Fielder gets 600th HBP in Miller Park History

Prince Fielder took an HBP from Kyle Lohse at Miller Park last night, and it was number 600 in the history of Brewers home park.  Fielder has accounted for 32 of those, which puts him tied with Geoff Jenkins for 2nd place in park history.  The park celebrated it’s 600th plunk by setting fire to some kettle corn, causing smoke to billow through the park.  I suspect they had intended to use the retractable roof to send out the news of the 600th plunk by celebratory smoke signal by opening and closing it, releasing puffs of smoke representing the message of the 600th HBP, but then they realized that it was a night game and no one would be able to see it.  That was Fielder’s 8th plunk of the season, and the 76th of his career.

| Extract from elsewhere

0.488], ["Sm", 0.8235, 0.6504, 0.7153], ["Al", 0.8959, 0.9642, 0.687], ["Al", 0.0658, 0.0353, 0.6239], ["Al", 0.6661, 0.9079, 0.7281], ["Al", 0.7027, 0.6534, 0.5438], ["O", 0.7159, 0.0429, 0.5893], ["O", 0.9071, 0.6002, 0.6492], ["O", 0.1124, 0.5536, 0.5648], ["Al", 0.585, 0.171, 0.769], ["O", 0.4315, 0.5999, 0.6548], ["O", 0.3505, 0.5401, 0.575], ["O", 0.577, 0.8179, 0.764], ["O", 0.3036, 0.6774, 0.8421], ["O", 0.4597, 0.5813, 0.7359], ["O", 0.7493, 0.5207, 0.9485], ["Al", 0.075, 0.0565, 0.5346], ["O", 0.3054, 0.5189, 0.9463], ["O", 0.4877, 0.4354, 0.5037], ["O", 0.7807, 0.7684, 0.5063], ["O", 0.24, 0.5401, 0.7382], ["O", 0.3483, 0.1739, 0.6518], ["O", 0.2488, 0.6905, 0.5022], ["Al", 0.7005, 0.18, 0.9041], ["Al", 0.8767, 0.2386, 0.5604], ["Al", 0.8741, 0.0693, 0.8683], ["O", 0.6607, 0.6396, 0.8242], ["O", 0.7209, 0.2717, 0.7727], ["O", 0.9741, 0.9596, 0.8899], ["Al", 0.2681, 0.9113, 0.6075], ["O", 0.239, 0.764, 0.5925], ["O", 0.0788, 0.1716, 0.6541], ["Sm", 0.7674, 0.4824, 0.6221], ["O", 0.335, 0.7849, 0.7093], ["O", 0.3488, 0.3843, 0.6744], ["O", 0.4181, 0.9413, 0.6179], ["O", 0.5986, 0.4055, 0.6662], ["Al", 0.1339, 0.3904, 0.5601], ["O", 0.5376, 0.0632, 0.5023], ["O", 0.9028, 0.3712, 0.9803], ["O", 0.4826, 0.5449, 0.8901], ["O", 0.5131, 0.7962, 0.8705], ["O", 0.7093, 0.0533, 0.8671], ["O", 0.8278, 0.5586, 0.5558], ["O", 0.9242, 0.3553, 0.8207], ["Sm", 0.5658, 0.9455, 0.8284], ["Sm", 0.5949, 0.1708, 0.5573], ["Al", 0.4774, 0.29, 0.652], ["O", 0.8856, 0.7087, 0.7857], ["Al", 0.3096, 0.4949, 0.6311], ["O", 0.8029, 0.7758, 0.8796], ["Al", 0.2429, 0.6456, 0.5554], ["O", 0.5338, 0.2708, 0.7275], ["O", 0.4873, 0.4428, 0.8063], ["O", 0.4907, 0.3247, 0.5905], ["Al", 0.0232, 0.0787, 0.7705], ["Sm", 0.6759, 0.4352, 0.8208], ["O", 0.1999, 0.5899, 0.6588], ["O", 0.0761, 0.3844, 0.8843], ["Sm", 0.8797, 0.3901, 0.9014], ["O", 0.3713, 0.8803, 0.7919], ["Al", 0.88, 0.8573, 0.9197], ["Al", 0.4498, 0.0427, 0.664], ["Sm", 0.2897, 0.1721, 0.8287], ["Al", 0.9717, 0.6122, 0.5427], ["Sm", 0.2029, 0.9316, 0.7287], ["Al", 0.1335, 0.9889, 0.9003], ["O", 0.6034, 0.5574, 0.5751], ["O", 0.9627, 0.1019, 0.572], ["O", 0.6842, 0.7796, 0.5808], ["O", 0.1169, 0.1159, 0.4807], ["Al", 0.7324, 0.1412, 0.6352], ["O", 0.488, 0.3383, 0.9547], ["Al", 0.4424, 0.8751, 0.7371], ["Sm", 0.6495, 0.647, 0.9048], ["O", 0.8407, 0.1093, 0.6748]]}, "structure_after_r2scan": {"lattice_angstrom": [[11.106, 0.0, 0.0], [0.0, 11.106, 0.0], [0.0, 0.0, 30.319]], "sites_fractional": [["Si", 0.0191, 0.0059, 0.4525], ["Ge", 0.2105, 0.2524, 0.4642], ["Si", 0.9652, 0.4886, 0.4503], ["Ge", 0.2786, 0.7642, 0.4547], ["Si", 0.4719, 0.9825, 0.4601], ["Ge", 0.774, 0.2636, 0.4584], ["Si", 0.5266, 0.5062, 0.4606], ["Ge", 0.7231, 0.7297, 0.4506], ["Si", 0.1115, 0.3794, 0.4112], ["Ge", 0.3687, 0.1327, 0.4185], ["Si", 0.1275, 0.8675, 0.4111], ["Ge", 0.3902, 0.6182, 0.4128], ["Si", 0.6231, 0.3684, 0.4139], ["Ge", 0.8794, 0.1207, 0.4113], ["Si", 0.6071, 0.8776, 0.4122], ["Ge", 0.8662, 0.624, 0.4048], ["Si", 0.0015, 0.2485, 0.3652], ["Ge", 0.2475, 0.0043, 0.3674], ["Si", 0.001, 0.7496, 0.3652], ["Ge", 0.2487, 0.4999, 0.3676], ["Si", 0.4975, 0.2475, 0.3685], ["Ge", 0.7434, 0.9965, 0.3672], ["Si", 0.5018, 0.747, 0.3649], ["Ge", 0.7389, 0.4924, 0.3638], ["Si", 0.1223, 0.125, 0.3205], ["Ge", 0.3778, 0.375, 0.3205], ["Si", 0.1223, 0.625, 0.3205], ["Ge", 0.3778, 0.875, 0.3205], ["Si", 0.6223, 0.125, 0.3205], ["Ge", 0.8778, 0.375, 0.3205], ["Si", 0.6223, 0.625, 0.3205], ["Ge", 0.8778, 0.875, 0.3205], ["Si", 0.0027, 0.0, 0.2747], ["Ge", 0.2472, 0.25, 0.2747], ["Si", 0.0027, 0.5, 0.2747], ["Ge", 0.2472, 0.75, 0.2747], ["Si", 0.5027, 0.0, 0.2747], ["Ge", 0.7472, 0.25, 0.2747], ["Si", 0.5027, 0.5, 0.2747], ["Ge", 0.7472, 0.75, 0.2747], ["Si", 0.1223, 0.375, 0.2289], ["Ge", 0.3778, 0.125, 0.2289], ["Si", 0.1223, 0.875, 0.2289], ["Ge", 0.3778, 0.625, 0.2289], ["Si", 0.6223, 0.375, 0.2289], ["Ge", 0.8778, 0.125, 0.2289], ["Si", 0.6223, 0.875, 0.2289], ["Ge", 0.8778, 0.625, 0.2289], ["Si", 0.0027, 0.25, 0.1832], ["Ge", 0.2472, 0.0, 0.1832], ["Si", 0.0027, 0.75, 0.1832], ["Ge", 0.2472, 0.5, 0.1832], ["Si", 0.5027, 0.25, 0.1832], ["Ge", 0.7472, 0.0, 0.1832], ["Si", 0.5027, 0.75, 0.1832], ["Ge", 0.7472, 0.5, 0.1832], ["Si", 0.1223, 0.125, 0.1374], ["Ge", 0.3778, 0.375, 0.1374], ["Si", 0.1223, 0.625, 0.1374], ["Ge", 0.3778, 0.875, 0.1374], ["Si", 0.6223, 0.125, 0.1374], ["Ge", 0.8778, 0.375, 0.1374], ["Si", 0.6223, 0.625, 0.1374], ["Ge", 0.8778, 0.875, 0.1374], ["Si", 0.0015, 0.0002, 0.091], ["Ge", 0.2544, 0.247, 0.0892], ["Si", 0.002, 0.5044, 0.0942], ["Ge", 0.2472, 0.747, 0.0943], ["Si", 0.4966, 0.0081, 0.0913], ["Ge", 0.7558, 0.242, 0.0914], ["Si", 0.5081, 0.4948, 0.0916], ["Ge", 0.7466, 0.7528, 0.0899], ["Si", 0.1275, 0.3852, 0.0505], ["Ge", 0.386, 0.1283, 0.0368], ["Si", 0.1199, 0.8687, 0.0491], ["Ge", 0.3847, 0.6279, 0.0505], ["Si", 0.6318, 0.3662, 0.0465], ["Ge", 0.8912, 0.1284, 0.0407], ["Si", 0.6164, 0.887, 0.0468], ["Ge", 0.8868, 0.6295, 0.0462], ["Si", 0.0064, 0.2818, 0.0022], ["Ge", 0.257, 0.9699, 0.002], ["Si", 0.0283, 0.7312, 0.9998], ["Ge", 0.2397, 0.5249, 0.0041], ["Si", 0.5382, 0.2432, 0.9928], ["Ge", 0.7344, 0.0173, 0.9985], ["Si", 0.4774, 0.7752, 0.0059], ["Ge", 0.7794, 0.4779, 0.0053], ["O", 0.3717, 0.8848, 0.4763], ["Al", 0.9527, 0.2501, 0.6896], ["Sm", 0.5245, 0.7575, 0.6263], ["Al", 0.553, 0.5358, 0.6933], ["O", 0.4843, 0.117, 0.8135], ["O", 0.3099, 0.2931, 0.8963], ["O", 0.3655, 0.8538, 0.9838], ["O", 0.9056, 0.0919, 0.8145], ["Al", 0.7997, 0.675, 0.8348], ["Al", 0.4712, 0.4567, 0.5593], ["O", 0.8754, 0.3844, 0.4681], ["O", 0.9727, 0.9557, 0.5004], ["O", 0.1231, 0.7976, 0.7856], ["O", 0.7578, 0.2154, 0.515], ["O", 0.1422, 0.6465, 0.9858], ["Al", 0.3245, 0.6178, 0.7021], ["O", 0.1606, 0.059, 0.781], ["O", 0.2002, 0.3609, 0.6089], ["O", 0.0205, 0.6365, 0.7212], ["O", 0.5473, 0.9052, 0.6833], ["O", 0.163, 0.0095, 0.5739], ["O", 0.768, 0.9297, 0.9533], ["O", 0.752, 0.2615, 0.6005], ["O", 0.376, 0.009, 0.7179], ["Sm", 0.3505, 0.3762, 0.7571], ["O", 0.6226, 0.6113, 0.4798], ["Al", 0.0733, 0.401, 0.8273], ["O", 0.6613, 0.026, 0.7599], ["O", 0.5282, 0.7015, 0.9651], ["Al", 0.2375, 0.8232, 0.8241], ["O", 0.6521, 0.6345, 0.6662], ["O", 0.9641, 0.7707, 0.9552], ["Al", 0.202, 0.2669, 0.6563], ["O", 0.6758, 0.4892, 0.738], ["Sm", 0.0479, 0.7217, 0.6329], ["O", 0.1993, 0.3113, 0.5175], ["Al", 0.6757, 0.3399, 0.7167], ["O", 0.6369, 0.148, 0.9663], ["O", 0.8176, 0.3389, 0.6867], ["O", 0.2253, 0.9307, 0.8658], ["O", 0.8036, 0.5403, 0.8646], ["O", 0.1601, 0.9242, 0.6503], ["O", 0.197, 0.3154, 0.8046], ["O", 0.9689, 0.347, 0.5612], ["O", 0.0621, 0.5434, 0.8082], ["O", 0.1236, 0.1449, 0.8822], ["Al", 0.0335, 0.6697, 0.7796], ["Sm", 0.827, 0.8936, 0.5612], ["O", 0.9382, 0.9213, 0.6323], ["O", 0.5608, 0.1479, 0.6478], ["O", 0.1736, 0.9826, 0.9542], ["Al", 0.3974, 0.41, 0.9184], ["O", 0.9733, 0.7504, 0.5662], ["O", 0.6719, 0.3154, 0.8833], ["O", 0.7866, 0.8466, 0.7027], ["O", 0.8553, 0.1825, 0.9109], ["Al", 0.8653, 0.2353, 0.7902], ["Sm", 0.3433, 0.7042, 0.9155], ["Al", 0.1075, 0.5107, 0.7045], ["O", 0.0836, 0.358, 0.6913], ["O", 0.9902, 0.9674, 0.7265], ["O", 0.0985, 0.2522, 0.9635], ["O", 0.9593, 0.2042, 0.7455], ["Al", 0.1572, 0.2791, 0.9104], ["Sm", 0.4485, 0.6416, 0.8099], ["O", 0.0082, 0.5768, 0.4881], ["Sm", 0.8106, 0.6415, 0.716], ["Al", 0.8828, 0.9599, 0.6854], ["Al", 0.0564, 0.0312, 0.6223], ["Al", 0.6566, 0.9019, 0.7258], ["Al", 0.6905, 0.6477, 0.5407], ["O", 0.7028, 0.0345, 0.5916], ["O", 0.899, 0.593, 0.6489], ["O", 0.1027, 0.5508, 0.5655], ["Al", 0.5827, 0.1578, 0.7703], ["O", 0.4212, 0.5837, 0.6539], ["O", 0.3376, 0.5316, 0.574], ["O", 0.5703, 0.8098, 0.7612], ["O", 0.2763, 0.6869, 0.8488], ["O", 0.4503, 0.5694, 0.7355], ["O", 0.7473, 0.5208, 0.9518], ["Al", 0.0662, 0.0551, 0.5327], ["O", 0.2958, 0.5011, 0.9507], ["O", 0.4743, 0.4311, 0.5017], ["O", 0.7739, 0.7615, 0.5037], ["O", 0.2317, 0.5321, 0.739], ["O", 0.3347, 0.1667, 0.6522], ["O", 0.2439, 0.6836, 0.5012], ["Al", 0.6948, 0.1761, 0.907], ["Al", 0.8649, 0.2352, 0.5604], ["Al", 0.8703, 0.0693, 0.8705], ["O", 0.6445, 0.6437, 0.8246], ["O", 0.7155, 0.2615, 0.7743], ["O", 0.9659, 0.9566, 0.8928], ["Al", 0.2601, 0.9092, 0.6048], ["O", 0.2433, 0.7587, 0.5914], ["O", 0.0662, 0.1651, 0.654], ["Sm", 0.7567, 0.4751, 0.6205], ["O", 0.332, 0.773, 0.7059], ["O", 0.3359, 0.3751, 0.6737], ["O", 0.4082, 0.9448, 0.6157], ["O", 0.5851, 0.3927, 0.6671], ["Al", 0.1182, 0.3867, 0.5608], ["O", 0.5375, 0.0468, 0.5004], ["O", 0.897, 0.37, 0.9851], ["O", 0.4648, 0.5379, 0.893], ["O", 0.4958, 0.7891, 0.8757], ["O", 0.7063, 0.0491, 0.8709], ["O", 0.8174, 0.5576, 0.5532], ["O", 0.917, 0.3448, 0.8243], ["Sm", 0.5706, 0.9287, 0.8303], ["Sm", 0.5782, 0.1598, 0.5578], ["Al", 0.4629, 0.2838, 0.6505], ["O", 0.8774, 0.704, 0.7872], ["Al", 0.2983, 0.4847, 0.6301], ["O", 0.7907, 0.7805, 0.8787], ["Al", 0.2343, 0.6402, 0.5544], ["O", 0.5288, 0.2591, 0.7304], ["O", 0.4681, 0.4361, 0.8095], ["O", 0.4748, 0.3221, 0.5903], ["Al", 0.0095, 0.0682, 0.7702], ["Sm", 0.6633, 0.4292, 0.8209], ["O", 0.1918, 0.5793, 0.6594], ["O", 0.0747, 0.3947, 0.8865], ["Sm", 0.8743, 0.3915, 0.9042], ["O", 0.3627, 0.8617, 0.7901], ["Al", 0.8718, 0.8525, 0.9205], ["Al", 0.4382, 0.0377, 0.664], ["Sm", 0.2791, 0.1446, 0.8324], ["Al", 0.9629, 0.6081, 0.5417], ["Sm", 0.1911, 0.9185, 0.727], ["Al", 0.1209, 0.9975, 0.9011], ["O", 0.5901, 0.552, 0.5718], ["O", 0.9545, 0.1014, 0.5699], ["O", 0.6687, 0.773, 0.577], ["O", 0.112, 0.1108, 0.4785], ["Al", 0.719, 0.1359, 0.6361], ["O", 0.4866, 0.3321, 0.9571], ["Al", 0.4349, 0.8657, 0.7352], ["Sm", 0.6379, 0.6431, 0.9068], ["O", 0.8278, 0.1054, 0.6753]]}, "definitions": "The barrier for holes is the channel's valence edge less the insulator's, and that for electrons is the insulator's conduction edge less the channel's. By our own rule, the glass's valence edge passes over one filled level for every 20 anions, which in oxides usually puts it 0.2 to 0.7 eV under the highest, and with nitrogen can put it further. Its conduction edge passes over up to as many empty levels that are spread over fewer than ten atoms.", "run_times": ["r²SCAN and HSE06 on the channel's crystal in our DFT code (8 atoms): 40 s on 16 vCPUs (AMD EPYC).", "melt, quench and vibrations of the glass with PET-MAD, 6 runs (115 atoms): 1,391 to 3,081 s each on 4 vCPUs (AMD EPYC, Intel Xeon).", "r²SCAN relaxation of the glass in our DFT code, 6 runs (115 atoms): 122 to 533 s each on 16 vCPUs (AMD EPYC, Intel Xeon).", "levels of the glass in our DFT code, once with HSE06 and twice with dielectric-dependent PBE0, 6 runs (115 atoms): 347 to 653 s each on 16 vCPUs (Intel Xeon).", "melt and quench of the insulator on the channel with PET-MAD, 10 runs (229 atoms): 768 to 1,662 s each on 16 vCPUs (AMD EPYC, Intel Xeon).", "r²SCAN relaxation of the stack in our DFT code, 10 runs (229 atoms): 138 to 386 s each on 16 vCPUs (AMD EPYC, Intel Xeon)."]}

There was controversy in New York last night Fausto Carmona plunked Mark Teixeira, thinking Teixeira should be honored to be on the receiving end of Carmona’s 50th career plunk. But Teixeira was having none of that, shouting back “who cares about your 50th hit batter thrown? That plunk was MY 86th career HBP” and Carmona shouted back “you only have 85 career plunks, stop exaggerating your HBP total”.  Carmona was right – Teixeira only has 85 career plunks, but since the argument got heated, both teams had to step on to the field to negotiate which player had a better claim on the notability of that HBP.  Yankees manager Joe Girardi knew Teixeira was wrong about his HBP total, but backed his player anyway – not wanting to ruin his confidence.  So Girardi shouted at the assembled Indians “Mark Teixeira is the third most plunked player ever born in Maryland, and that was the 1425 HBP ever recorded by a Marylander!”, and the Indians didn’t think much of that shouting back that Teixeira still needed 69 more HBPs to catch Brady Anderson for the Maryland record – which only got Teixeira fired up again, because he thinks he only needs 68 more.  The whole situation could have been easily resolved with a quick internet query, and the umpires became so disgusted by the discussion that they didn’t let either player keep the ball.

Anthony Rizzo and Luke Hughes were welcomed to the majors with their first career HBPs yesterday.